June 22, 2021
You are already thinking like a project manager, you just don’t know it.
Project management is not a particular set of steps in a process. Project management is about the way you think. It is the critical thinking process of how to approach projects and get them accomplished. Much like procurement, project management has been under-going some major shifts.
For a brief over of what is project management and the project management knowledge areas read this article.
In the traditional sense, the steps of the procurement cycle are accomplished sequentially, the next step depending upon whether the first step was completed. Similarly, waterfall project management refers to completing a series of steps in a linear fashion, creating dependencies from one phase of the project. Customers and stakeholders are usually engaged only in the beginning and end stages of this method.

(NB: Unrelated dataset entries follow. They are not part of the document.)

Relaxed structures: InGaP2

In strained InGaP2, one Ga atom in 8 was replaced by Si, Sn or Pb. All runs used one cell of 32 atoms, in which the atoms and the lattice normal to the strained plane relaxed.

InGaP2 (Pmn21), under -2.25% of biaxial strain in the (001) plane, relaxed in PBE:
{"group": "Pmn2_1", "cell": {"a": 3.953, "b": 7.944, "c": 5.848}, "sites": [["Ga", "2a", 0, 0.6164, 0.9978], ["In", "2a", 0, 0.1344, 0], ["P", "2a", 0, 0.389, 0.7315], ["P", "2a", 0, 0.8623, 0.7707]]}

Si substituting for Ga in InGaP2 (Pmn21), under -2.25% of biaxial strain in the (001) plane, 1 in 8, relaxed in PBE:
32
Lattice="-7.9059 0.001 -5.847 7.9059 0.001 -5.847 0 -7.9428 -5.8457" pbc="T T T"
In -1.958 -6.876 -14.626
In 1.958 -6.876 -14.626
P 0 -3.07 -13.252
P -3.941 -6.852 -13.043
P 3.941 -6.852 -13.043
P 0 -6.848 -13.028
Ga -3.959 -4.896 -11.731
Ga 0 -4.888 -11.699
Ga 3.959 -4.896 -11.731
In 0 -1.054 -11.664
P -5.996 -4.85 -10.398
P 5.996 -4.85 -10.398
P -1.99 -4.854 -10.348
P 1.99 -4.854 -10.348
P -1.976 -1.109 -10.09
P 1.976 -1.109 -10.09
In -1.986 -6.852 -8.763
In 1.986 -6.852 -8.763
Ga -1.997 -3.076 -8.771
Ga 1.997 -3.076 -8.771
Ga -5.96 -3.037 -8.793
Ga 5.96 -3.037 -8.793
P -3.976 -3.096 -7.432
P 0 -3.149 -7.366
P 3.976 -3.096 -7.432
P 0 -6.778 -7.134
Si 0 -4.893 -5.867
In -3.958 -1.075 -5.846
In 0 -1.066 -5.829
In 3.958 -1.075 -5.846
P -1.976 -1.079 -4.254
P 1.976 -1.079 -4.254

Sn substituting for Ga in InGaP2 (Pmn21), under -2.25% of biaxial strain in the (001) plane, 1 in 8, relaxed in PBE:
32
Lattice="-7.9059 0.0064 -5.9488 7.9059 0.0064 -5.9488 0 -7.9374 -5.9402" pbc="T T T"
In -1.995 -6.897 -14.822
In 1.995 -6.897 -14.822
P 0 -3.088 -13.496
P 0 -6.827 -13.253
P -3.973 -6.84 -13.242
P 3.973 -6.84 -13.242
Ga -3.907 -4.879 -11.919
Ga 0 -4.879 -11.908
Ga 3.907 -4.879 -11.919
In 0 -1.095 -11.881
P -1.96 -4.843 -10.523
P 1.96 -4.843 -10.523
P -5.781 -4.856 -10.41
P 5.781 -4.856 -10.41
P -1.987 -1.072 -10.302
P 1.987 -1.072 -10.302
In -2.01 -6.874 -8.956
In 2.01 -6.874 -8.956
Ga -2.006 -3.023 -8.976
Ga 2.006 -3.023 -8.976
Ga -5.91 -3.014 -8.898
Ga 5.91 -3.014 -8.898
P 0 -2.957 -7.651
P -3.938 -3.07 -7.531
P 3.938 -3.07 -7.531
P 0 -6.957 -7.401
Sn 0 -4.877 -5.937
In -3.949 -1.057 -5.945
In 3.949 -1.057 -5.945
In 0 -1.028 -5.932
P -1.982 -1.106 -4.346
P 1.982 -1.106 -4.346

Pb substituting for Ga in InGaP2 (Pmn21), under -2.25% of biaxial strain in the (001) plane, 1 in 8, relaxed in PBE:
32
Lattice="-7.9059 0.0031 -5.9682 7.9059 0.0031 -5.9682 0 -7.9408 -5.9641" pbc="T T T"
In -2.01 -6.914 -14.856
In 2.01 -6.914 -14.856
P 0 -3.111 -13.55
P -3.988 -6.844 -13.278
P 0 -6.832 -13.302
P 3.988 -6.844 -13.278
Ga -3.893 -4.881 -11.951
Ga 0 -4.889 -11.955
Ga 3.893 -4.881 -11.951
In 0 -1.115 -11.94
P -1.946 -4.846 -10.562
P 1.946 -4.846 -10.562
P -5.686 -4.865 -10.379
P 5.686 -4.865 -10.379
P -1.989 -1.065 -10.353
P 1.989 -1.065 -10.353
In -2.014 -6.892 -9.004
In 2.014 -6.892 -9.004
Ga -2.001 -3.011 -9.021
Ga 2.001 -3.011 -9.021
Ga -5.886 -3.019 -8.913
Ga 5.886 -3.019 -8.913
P 0 -2.89 -7.736
P 0 -7.034 -7.495
P -3.92 -3.063 -7.544
P 3.92 -3.063 -7.544
In -3.945 -1.055 -5.966
In 3.945 -1.055 -5.966
In 0 -1.031 -5.961
Pb 0 -4.887 -5.942
P -1.984 -1.121 -4.37
P 1.984 -1.121 -4.37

In agile procurement, teams are assigned backlogged tasks to complete within an iteration, with continuous feedback from stakeholders. In agile project management, projects are completed in shorter, flexible based iterations using lean principles. Changes to the end deliverable are expected in agile, each iteration is treated as an improvement cycle for the end product, engaging customers and stakeholders along the way.
See any similarities yet?
Read this article from PMI on waterfall versus agile methods.
Why Project Management in Procurement? The short answer: because it works.
A study in the Journal of Operations Management shows a direct positive relationship between agile manufacturing methods and operational performance. Meaning, when agile project management methods are used, organizations see improvements in both process efficiencies and bottom-line value.
But embracing agile is tough. Getting cross-level buy-in from coworkers, executive authority, and agency stakeholders for breaking down barriers between organizational hierarchies isn’t an overnight process, but it is worthwhile. In 2019, Forbes reported that agile method really is worth the investment of reorganizing and redesign.
As pointed out in a previous blog post, procurement specialists are the central point of contact for multiple stakeholders, balancing risk management, legal compliance, and aligning actions with executive and customer agency directives. Procurement specialists are used to balancing multiple deliverables, stakeholders, and projects. Procurement specialists are project managers and can elevate and encourage innovation by capitalizing on agile methods.